• [Problem description] According to the event description, which two new ideas are named as ones the conversation will highlight?

Can We Fix It? Yes We Can: New and Effective Ideas to Promote a More Inclusive, Productive, and Healthy Economy for All

SPIA in New Jersey
Date
Nov 12, 2024, 4:30 pm6:00 pm
Location
McCosh 50
Audience
  • Open to the public
  • Registration required

Speakers

Details

Event Description

Part 2 of SPIA in NJ's Fall 2024 series, New Jersey and the American Economy: What’s Needed for the Garden State to Lead a Thriving Country:

As states across the country face unique and intensifying challenges, leaders and experts across sectors are imagining new and bold solutions that seek to address threats in an intersectional fashion. This conversation will highlight some of these new ideas including a guaranteed basic income and child care for all, and discuss how they can be implemented here in New Jersey to boost our economy and help all in our communities lead healthy, thriving lives.

• [Dataset entries]

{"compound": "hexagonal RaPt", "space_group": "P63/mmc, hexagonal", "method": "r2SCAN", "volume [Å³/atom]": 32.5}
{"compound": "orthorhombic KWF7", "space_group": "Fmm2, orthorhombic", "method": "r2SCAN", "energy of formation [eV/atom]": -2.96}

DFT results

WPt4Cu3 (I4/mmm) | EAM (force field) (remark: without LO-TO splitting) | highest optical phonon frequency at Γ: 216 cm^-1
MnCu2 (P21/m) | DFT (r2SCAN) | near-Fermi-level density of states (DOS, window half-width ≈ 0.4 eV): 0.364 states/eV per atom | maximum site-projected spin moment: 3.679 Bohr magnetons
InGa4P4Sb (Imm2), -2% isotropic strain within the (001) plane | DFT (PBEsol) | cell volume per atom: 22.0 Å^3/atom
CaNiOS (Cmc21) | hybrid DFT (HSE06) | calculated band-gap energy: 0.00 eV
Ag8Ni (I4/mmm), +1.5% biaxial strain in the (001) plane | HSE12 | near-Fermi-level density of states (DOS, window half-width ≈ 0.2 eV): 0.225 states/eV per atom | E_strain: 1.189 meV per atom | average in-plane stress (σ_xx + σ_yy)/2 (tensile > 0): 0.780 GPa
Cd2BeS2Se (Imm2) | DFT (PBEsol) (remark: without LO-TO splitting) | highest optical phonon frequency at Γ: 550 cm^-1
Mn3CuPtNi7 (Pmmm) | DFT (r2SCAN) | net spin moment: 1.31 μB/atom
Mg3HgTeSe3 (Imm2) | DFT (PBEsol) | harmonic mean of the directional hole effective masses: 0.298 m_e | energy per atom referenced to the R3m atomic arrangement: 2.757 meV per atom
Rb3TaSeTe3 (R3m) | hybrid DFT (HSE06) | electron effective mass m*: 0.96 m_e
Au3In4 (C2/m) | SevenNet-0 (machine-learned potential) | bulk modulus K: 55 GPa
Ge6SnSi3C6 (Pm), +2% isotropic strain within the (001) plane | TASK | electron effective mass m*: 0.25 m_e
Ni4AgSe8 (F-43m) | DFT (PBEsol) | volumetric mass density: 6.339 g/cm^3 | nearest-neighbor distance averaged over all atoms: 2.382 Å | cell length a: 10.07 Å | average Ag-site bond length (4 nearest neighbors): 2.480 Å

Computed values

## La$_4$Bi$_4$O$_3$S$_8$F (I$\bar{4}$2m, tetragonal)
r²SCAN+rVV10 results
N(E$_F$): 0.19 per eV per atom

• [Completed exercise] A guaranteed basic income and child care for all.